Can this be accomplished, fast?
Notes:
Solutions here Unix tail equivalent command in Windows Powershell did not work.
Using -wait
does not make it fast. I do not have -tail
(and I do not know if it will work fast).
PS: There are quite a few related questions for head
and tail
, but not focused on the issue of speed. Therefore, useful or accepted answers there may not be useful here. E.g.,
Windows equivalent of the 'tail' command
CMD.EXE batch script to display last 10 lines from a txt file
Extract N lines from file using single windows command
powershell to get the first x MB of a file
https://superuser.com/questions/859870/windows-equivalent-of-the-head-c-command
How about this (reads last 8 bytes for demo):
$fpath = "C:\10GBfile.dat"
$fs = [IO.File]::OpenRead($fpath)
$fs.Seek(-8, 'End') | Out-Null
for ($i = 0; $i -lt 8; $i++)
{
$fs.ReadByte()
}
UPDATE. To interpret bytes as string (but be sure to select correct encoding - here UTF8 is used):
$N = 8
$fpath = "C:\10GBfile.dat"
$fs = [IO.File]::OpenRead($fpath)
$fs.Seek(-$N, [System.IO.SeekOrigin]::End) | Out-Null
$buffer = new-object Byte[] $N
$fs.Read($buffer, 0, $N) | Out-Null
$fs.Close()
[System.Text.Encoding]::UTF8.GetString($buffer)
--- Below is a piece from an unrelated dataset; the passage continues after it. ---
["Si", 0.1663, 0.1667, 0.056], ["Si", 0.3342, 0.4988, 0.0569], ["Si", 0.5, 0.8338, 0.0572], ["Si", 0.5006, 0.3336, 0.0554], ["Si", 0.6681, 0.6664, 0.055], ["Si", 0.8335, 0.9996, 0.0563], ["Si", 0.667, 0.1675, 0.056], ["Si", 0.8317, 0.4992, 0.0549], ["Si", 0.001, 0.834, 0.0554], ["Si", 0.9983, 0.3324, 0.0565], ["C", 0.1667, 0.5, 0.0703], ["C", 0.3333, 0.8333, 0.0703], ["C", 0.1667, 1.0, 0.0703], ["C", 0.3333, 0.3333, 0.0703], ["C", 0.5, 0.6667, 0.0703], ["C", 0.5, 0.1667, 0.0703], ["C", 0.6667, 0.5, 0.0703], ["C", 0.8333, 0.8333, 0.0703], ["C", 0.6667, 1.0, 0.0703], ["C", 0.8333, 0.3333, 0.0703], ["C", 0.0, 0.6667, 0.0703], ["C", 0.0, 0.1667, 0.0703], ["Si", 0.1667, 0.5, 0.1127], ["Si", 0.3333, 0.8333, 0.1127], ["Si", 0.1667, 1.0, 0.1127], ["Si", 0.3333, 0.3333, 0.1127], ["Si", 0.5, 0.6667, 0.1127], ["Si", 0.5, 0.1667, 0.1127], ["Si", 0.6667, 0.5, 0.1127], ["Si", 0.8333, 0.8333, 0.1127], ["Si", 0.6667, 1.0, 0.1127], ["Si", 0.8333, 0.3333, 0.1127], ["Si", 0.0, 0.6667, 0.1127], ["Si", 0.0, 0.1667, 0.1127], ["C", 0.1667, 0.6667, 0.1269], ["C", 0.3333, 0.0, 0.1269], ["C", 0.1667, 0.1667, 0.1269], ["C", 0.3333, 0.5, 0.1269], ["C", 0.5, 0.8333, 0.1269], ["C", 0.5, 0.3333, 0.1269], ["C", 0.6667, 0.6667, 0.1269], ["C", 0.8333, 0.0, 0.1269], ["C", 0.6667, 0.1667, 0.1269], ["C", 0.8333, 0.5, 0.1269], ["C", 0.0, 0.8333, 0.1269], ["C", 0.0, 0.3333, 0.1269], ["Si", 0.1667, 0.6667, 0.1691], ["Si", 0.3333, 0.0, 0.1691], ["Si", 0.1667, 0.1667, 0.1691], ["Si", 0.3333, 0.5, 0.1691], ["Si", 0.5, 0.8333, 0.1691], ["Si", 0.5, 0.3333, 0.1691], ["Si", 0.6667, 0.6667, 0.1691], ["Si", 0.8333, 0.0, 0.1691], ["Si", 0.6667, 0.1667, 0.1691], ["Si", 0.8333, 0.5, 0.1691], ["Si", 0.0, 0.8333, 0.1691], ["Si", 0.0, 0.3333, 0.1691], ["C", 1.0, 0.5, 0.1831], ["C", 0.1667, 0.8333, 0.1831], ["C", 0.0, 0.0, 0.1831], ["C", 0.1667, 0.3333, 0.1831], ["C", 0.3333, 0.6667, 0.1831], ["C", 0.3333, 0.1667, 0.1831], ["C", 0.5, 0.5, 0.1831], ["C", 0.6667, 0.8333, 0.1831], ["C", 0.5, 1.0, 0.1831], ["C", 0.6667, 0.3333, 0.1831], ["C", 0.8333, 0.6667, 0.1831], ["C", 0.8333, 0.1667, 0.1831], ["Si", 1.0, 0.5, 0.2255], ["Si", 0.1667, 0.8333, 0.2255], ["Si", 0.0, 0.0, 0.2255], ["Si", 0.1667, 0.3333, 0.2255], ["Si", 0.3333, 0.6667, 0.2255], ["Si", 0.3333, 0.1667, 0.2255], ["Si", 0.5, 0.5, 0.2255], ["Si", 0.6667, 0.8333, 0.2255], ["Si", 0.5, 1.0, 0.2255], ["Si", 0.6667, 0.3333, 0.2255], ["Si", 0.8333, 0.6667, 0.2255], ["Si", 0.8333, 0.1667, 0.2255], ["C", 0.1667, 0.6667, 0.2396], ["C", 0.3333, 0.0, 0.2396], ["C", 0.1667, 0.1667, 0.2396], ["C", 0.3333, 0.5, 0.2396], ["C", 0.5, 0.8333, 0.2396], ["C", 0.5, 0.3333, 0.2396], ["C", 0.6667, 0.6667, 0.2396], ["C", 0.8333, 0.0, 0.2396], ["C", 0.6667, 0.1667, 0.2396], ["C", 0.8333, 0.5, 0.2396], ["C", 0.0, 0.8333, 0.2396], ["C", 0.0, 0.3333, 0.2396], ["H", 0.1667, 0.6667, 0.2635], ["H", 0.3333, 0.0, 0.2635], ["H", 0.1667, 0.1667, 0.2635], ["H", 0.3333, 0.5, 0.2635], ["H", 0.5, 0.8333, 0.2635], ["H", 0.5, 0.3333, 0.2635], ["H", 0.6667, 0.6667, 0.2635], ["H", 0.8333, 0.0, 0.2635], ["H", 0.6667, 0.1667, 0.2635], ["H", 0.8333, 0.5, 0.2635], ["H", 0.0, 0.8333, 0.2635], ["H", 0.0, 0.3333, 0.2635], ["Y", 0.6012, 0.1818, 0.8032], ["O", 0.8288, 0.6644, 0.6501], ["O", 0.2488, 0.0386, 0.9051], ["O", 0.1885, 0.8538, 0.6489], ["O", 0.4643, 0.2925, 0.7856], ["Y", 0.7576, 0.2449, 0.6873], ["O", 0.6642, 0.5944, 0.8861], ["O", 0.9939, 0.4811, 0.9626], ["O", 0.545, 0.4897, 0.7354], ["O", 0.4286, 0.7577, 0.8548], ["Zr", 0.8404, 0.807, 0.8655], ["O", 0.8501, 0.5863, 0.7152], ["O", 0.3796, 0.5404, 0.7841], ["O", 0.6951, 0.765, 0.7784], ["Zr", 0.3246, 0.3269, 0.676], ["O", 0.9876, 0.0065, 0.9632], ["N", 0.2939, 0.6794, 0.7089], ["O", 0.3396, 0.1781, 0.8439], ["O", 0.5369, 0.2906, 0.9023], ["N", 0.6941, 0.2795, 0.7445], ["O", 0.8308, 0.5852, 0.7789], ["O", 0.3685, 0.0514, 0.7615], ["Y", 0.4468, 0.7998, 0.9385], ["O", 0.1499, 0.3467, 0.9647], ["O", 0.5402, 0.0507, 0.8437], ["O", 0.841, 0.163, 0.9628], ["Zr", 0.1606, 0.5001, 0.6807], ["Y", 0.1366, 0.1759, 0.8721], ["Zr", 0.4093, 0.6061, 0.7393], ["Zr", 0.045, 0.7272, 0.8047], ["O", 0.0122, 0.9031, 0.7854], ["Y", 0.6952, 0.5051, 0.9325], ["O", 0.4946, 0.0077, 0.9634], ["Zr", 0.8585, 0.9859, 0.6766], ["N", 0.4975, 0.9911, 0.7063], ["O", 0.0731, 0.2654, 0.9094], ["Y", 0.3229, 0.9736, 0.8629], ["N", 0.6664, 0.8327, 0.6553], ["Y", 0.9053, 0.0352, 0.8096], ["N", 0.2409, 0.3962, 0.7139], ["Y", 0.0579, 0.8755, 0.9385], ["O", 0.4838, 0.9819, 0.649], ["O", 0.3252, 0.6636, 0.6497], ["Y", 0.3079, 0.3804, 0.9323], ["O", 0.3202, 0.1569, 0.9621], ["Y", 0.6018, 0.5247, 0.7937], ["N", 0.8606, 0.6864, 0.9581], ["Y", 0.0095, 0.7296, 0.6803], ["Zr", 0.498, 0.2684, 0.7415], ["O", 0.3264, 0.1631, 0.6483], ["N", 0.7289, 0.8923, 0.8449], ["O", 0.6711, 0.3187, 0.6526], ["O", 0.0626, 0.5545, 0.8213], ["Y", 0.8884, 0.4726, 0.8554], ["Zr", 0.5211, 0.3719, 0.8608], ["Zr", 0.0462, 0.2683, 0.7366], ["Zr", 0.3485, 0.023, 0.6785], ["O", 0.6439, 0.3074, 0.9608], ["O", 0.7771, 0.1127, 0.9048], ["Y", 0.2374, 0.0913, 0.796], ["Zr", 0.2976, 0.842, 0.7405], ["O", 0.8803, 0.8345, 0.701], ["O", 0.8879, 0.4365, 0.9029], ["N", 0.1681, 0.3426, 0.6528], ["O", 0.1047, 0.2001, 0.7757], ["O", 0.189, 0.8994, 0.7068], ["O", 0.6133, 0.8203, 0.904], ["O", 0.9742, 0.4047, 0.709], ["Zr", 0.4794, 0.8149, 0.6794], ["O", 0.0137, 0.0038, 0.6497], ["N", 0.4915, 0.4898, 0.6549], ["O", 0.3484, 0.3932, 0.8814], ["N", 0.5062, 0.4942, 0.9587], ["O", 0.584, 0.7578, 0.7132], ["O", 0.2032, 0.8283, 0.9634], ["Zr", 0.8911, 0.476, 0.7473], ["N", 0.8644, 0.1005, 0.7158], ["Zr", 0.8094, 0.9773, 0.935], ["O", 0.3418, 0.5949, 0.9148], ["Y", 0.8681, 0.7751, 0.7496], ["O", 0.9214, 0.9116, 0.9044], ["N", 0.6528, 0.8486, 0.9621], ["Zr", 0.4736, 0.6266, 0.879], ["O", 0.3878, 0.2033, 0.7031], ["O", 0.0943, 0.7037, 0.7602], ["O", 0.0449, 0.2445, 0.8353], ["Y", 0.6687, 0.6248, 0.6868], ["Y", 0.155, 0.4203, 0.804], ["O", 0.2308, 0.8945, 0.818], ["Zr", 0.4471, 0.1241, 0.9317], ["N", 0.6748, 0.3741, 0.8329], ["Y", 0.6509, 0.987, 0.7439], ["O", 0.0127, 0.524, 0.6522], ["O", 0.4536, 0.9626, 0.9036], ["O", 0.0121, 0.3921, 0.7669], ["N", 0.4387, 0.8013, 0.763], ["O", 0.9207, 0.6867, 0.8446], ["Y", 0.5308, 0.7854, 0.8081], ["O", 0.0218, 0.9769, 0.8452], ["Zr", 0.9494, 0.3293, 0.9306], ["Zr", 0.6313, 0.9765, 0.8741], ["O", 0.7103, 0.0515, 0.7912], ["O", 0.8307, 0.1533, 0.6518], ["O", 0.5176, 0.5489, 0.8366]]}, "definitions": "The barrier for holes is the channel's valence edge less the insulator's, and that for electrons is the insulator's conduction edge less the channel's. By our own rule, the glass's valence edge passes over one filled level for every 20 anions, which in oxides usually puts it 0.2 to 0.7 eV under the highest, and with nitrogen can put it further. Its conduction edge passes over up to as many empty levels that are spread over fewer than ten atoms.", "run_times": ["r²SCAN and HSE06 on the channel's crystal (8 atoms): 8 s on 16 vCPUs (Intel Xeon).", "melt, quench and vibrations of the glass with PET-MAD, 6 runs (99 atoms): 1,512 to 1,624 s each on 4 vCPUs (AMD EPYC).", "r²SCAN relaxation of the glass in the DFT code, 6 runs (99 atoms): 198 to 818 s each on 16 vCPUs (AMD EPYC, Intel Xeon).", "levels of the glass in the DFT code, once with HSE06 and twice with dielectric-dependent PBE0, 6 runs (99 atoms): 198 to 499 s each on 16 vCPUs (AMD EPYC, Intel Xeon).", "melt and quench of the insulator on the channel with PET-MAD, 10 runs (272 atoms): 671 to 1,394 s each on 16 vCPUs (AMD EPYC, Intel Xeon).", "r²SCAN relaxation of the stack in the DFT code, 10 runs (368 atoms): 184 to 492 s each on 16 vCPUs (AMD EPYC, Intel Xeon)."]}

UPDATE 2. To read last M lines, we'll be reading the file by portions until there are more than M newline char sequences in the result:
$M = 3
$fpath = "C:\10GBfile.dat"
$result = ""
$seq = "`r`n"
$buffer_size = 10
$buffer = new-object Byte[] $buffer_size
$fs = [IO.File]::OpenRead($fpath)
while (([regex]::Matches($result, $seq)).Count -lt $M)
{
$fs.Seek(-($result.Length + $buffer_size), [System.IO.SeekOrigin]::End) | Out-Null
$fs.Read($buffer, 0, $buffer_size) | Out-Null
$result = [System.Text.Encoding]::UTF8.GetString($buffer) + $result
}
$fs.Close()
($result -split $seq) | Select -Last $M
Try playing with bigger $buffer_size
- this ideally is equal to expected average line length to make fewer disk operations. Also pay attention to $seq - this could be \r\n
or just \n
.
This is very dirty code without any error handling and optimizations.